Data mining (API) tweet collection for academic research--security changes?


#1

I am part of an academic research group who has been using Tweepy Twitter API and Twitter Advanced Search to collect tweets on health topics.
We collected a number of tweets from a variety of sources (personal twitter accounts, organization and company accounts) in Feb, but when we attempted to collect more at the end of April, beginning of May, Tweets seem to only be coming from formal sources (organizations etc) and not personal accounts.
Has something in the security settings changed? Will we still have access to all tweets if we purchase the Premium API Search?


#2

It sounds like you’re using the standard search API and Tweepy to run searches on specific terms?

There have been no changes that I’m aware of either in terms of the search index, or in security, that would cause the volume of Tweets matching your queries to drop - are there specific Tweets that you believe should be returned by your code that are not appearing?

It would be very helpful if you were able to provide specific examples, and sample code.


#3

Yes that is what we have been doing (standard search API and Tweepy), as well as using Twitter Advanced Search (https://twitter.com/search-advanced?lang=en) and Evernote to download–all have been giving similar results.

Some Tweets we are expecting to see like these are not appearing in either search:


We want to collect as many tweets as we can on the topic from Jan 1 to Dec 31 2017. Is there a better method you can recommend to do this?

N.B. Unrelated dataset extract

With r2SCAN+rVV10, we obtain for Pnnm RuSb2(010) on R-3m GeSb2Te4(0001) an interfacial work of separation of 0.329 J/m2, a shortest film–substrate distance of 3.16 angstrom and an interface dipole potential step ΔV of 0.171 eV.
With r2SCAN+rVV10, we obtain for an Ag (110) [Fm3̄m]/PdTe (101̄0) [P6₃/mmc] junction an interfacial work of separation of 1.60 J/m2, a shortest film–substrate distance of 2.85 angstrom and a contact potential difference Φ(Ag) − Φ(PdTe) of -0.718 eV.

here is the code we are using on standard search API and Tweepy

import tweepy

consumer_key = "Xxxxxxx"
consumer_secret = "bxxxxxxx"

auth = tweepy.OAuthHandler(consumer_key=consumer_key, consumer_secret=consumer_secret)

api = tweepy.API(auth)

results = api.search(q="breastfeeding", count="100", geocode="45.391758,-75.7234487,25km")

def print_tweet(tweet):
    print "<tweet>"
    print "<handle>@%s</handle>" % (tweet.user.screen_name)
    print "<profilelocation><%s/profilelocation>" % (tweet.author.location)
    print "<coordinates>%s</coordinates>" % (tweet.coordinates)
    print "<geotag>%s</geotag>" % (tweet.geo)
    print "<username>%s</username>" % (tweet.user.name)
    print "<timestamp>%s</timestamp>" % (tweet.created_at)
    print "<text>%s</text>" % (tweet.text)
    print "</tweet>"
for i in range(len(results)):
    print_tweet(results[i])

#4

The standard search API does not support searching outside of a seven day window from today’s date. Also, note that you’ve included a geo filter which will heavily restrict the number of results that you’ll see - only a small percentage of Tweets are geotagged (in the 2-3% range) so that will reduce the effectiveness of this search.

In order to do a search that covers Jan 1 to Dec 31 2017 you’d need to apply for access to the new premium full archive search API. However, tweepy has not yet been updated to work with the premium APIs, so you’d probably want to look at an alternative like our search-tweets Python library.